I had a very pleasant phone conversation with Cook about a decade-and-a-half ago for a magazine article that I was writing about the origins of iconic logos—you know, the Nike swoosh and the Michelin Man and the NBC peacock. The Gerber Baby is as iconic as any of them. “I don’t take credit,” Cook told me. “I think all babies are adorable. The artist just captured that look that people love.”
Over the years, rumors pinned the baby’s identity on a number of celebrities – from Elizabeth Taylor to Humphrey Bogart to Bob Dole. After the court case, in 1950, after a woman actually sued Gerber (complaining that her child’s likeness was being used), the company asked Cook to sign some papers making it clear that she was, indeed, their beloved baby. She was compensated for the use of her likeness. No baby food was involved, but it was enough money to allow Cook and her new husband to make a down payment on their first house and car.
Then Cook became an English teacher—a beloved teacher for more than a quarter-century. But when she retired in her native Florida, she decided what she really wanted to do was write. So nearly nine decades after bursting upon the scene as the ultimate child star, the Gerber Baby is now a member of the Mystery Writers of America. She is the author of a series of novels set on Florida’s Gulf Coast and featuring Brandy O’Bannon, a reporter and amateur sleuth. Picture Agatha Christie selling strained carrots.
Cook has published four books through iUniverse—one for each month in the age of the Gerber Baby. Here are the opening lines of each of them:
1. Trace Their Shadows (2001)
Brandy O’Bannon looked up at the dormer windows, shrouded in Spanish moss, not because she believed in ghosts—she was open-minded on the question—but because a good ghosts story could save her job on the paper.
2. Shadow Over Cedar Key (2003)
Allison did not think about death when she arrived in Cedar Key, only about the approaching storm. Tense and shaking, she carried her little girl from the car through the wind and rain and up the cabin steps. But the hurricane was not what she feared most.
3. Homosassa Shadows (2005)
Brandy O’Bannon sat a Tiki bar, watching the wide Homosassa River glide past, its black waters shimmering under the outdoor lights. She nursed a margarita and toyed with a crab cake, reluctant to return to the rented house alone. Tomorrow was Thursday, the official beginning of her vacation, but it promised to be a solitary one.

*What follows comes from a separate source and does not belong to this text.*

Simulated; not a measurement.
{"formula": "Li3N", "space_group": "P6/mmm", "property": "the elastic constants, and the bulk, shear and Young's moduli", "method": {"name": "small strains, starting from the crystal as relaxed in revPBE", "program": "our DFT code", "run_in": "revPBE", "as_run": ["Our DFT code strained the relaxed crystal, in revPBE."], "in_general": "The cell is strained slightly along each independent direction, its atoms are relaxed, and the elastic constants are read from the stresses, in the ground state's own method and magnetic order. The moduli are Hill's means for a dense polycrystal at 0 K. They say how a perfect crystal gives at first, and nothing of when it yields or breaks. Our DFT code, VASP or ABINIT gives the forces and stresses, and our own scripts fit the constants to them. Outside our DFT code they also relax the atoms, and they correct VASP's stress for its cutoff."}, "notes": ["Our DFT code strained the relaxed crystal, in revPBE."], "caution": "Some of these results are doubtful; see the notes after them.", "structure": {"cell": {"a": 3.678, "c": 3.904}, "sites": [["Li", "1a", 0, 0, 0], ["Li", "2d", "1/3", "2/3", 0.5], ["N", "1b", 0, 0, 0.5]], "relaxed_in": "revPBE", "starting_structure": "a measured one from the Crystallography Open Database"}, "values": {"bulk_modulus_in_GPa": null, "shear_modulus_in_GPa": null, "Young's_modulus_in_GPa": null}, "notes_on_the_results": {"notes": ["Stiffness: no reliable result. Two cells with opposite strains lie on average 0.16 meV per atom lower than they would if their stress were linear in the strain, so the stresses give no reliable elastic constants. That happens where the atoms are about to shift off their places, and any strain of that kind tips them.", "A linear fit to the stresses all the same gives, in GPa, C₁₁ = 99.1, C₁₂ = 31.1, C₁₃ = 6.6, C₃₃ = 134, C₄₄ = 15.0 (atoms relaxed under strains of about 1%, x along a and y in the plane of a and b). Hill's mean of those gives a bulk modulus of 46.7 GPa and a shear modulus of 28.0 GPa. These numbers may be far off, and don't count as results."]}, "run_times": {"this_calculation": ["Our DFT code, revPBE relaxation in a fixed cell for the elastic constants, 5 runs (4 atoms, 11×11×11 k-mesh): from 1 s (1 step) to 39 s (13 steps) on 4 vCPUs (Intel Xeon), summing to 77 s.", "Our DFT code, revPBE single point for the elastic constants (4 atoms, 11×11×11 k-mesh): 1 s on 4 vCPUs (Intel Xeon).", "Together these used 5.2 vCPU-minutes."]}}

4. Micanopy in Shadow (2008)
Ada turned her young face toward the unfamiliar dirt road. It stretched straight before her in the chill October afternoon. After a quarter of a mile, it curved to the right. Two hours ago its oak canopy seemed protective. Now in the fading light, the branches arched above her, darker and more sinister. The only sound was the murmur of leaves. She clenched her fists, stifled a final sob, and strode forward.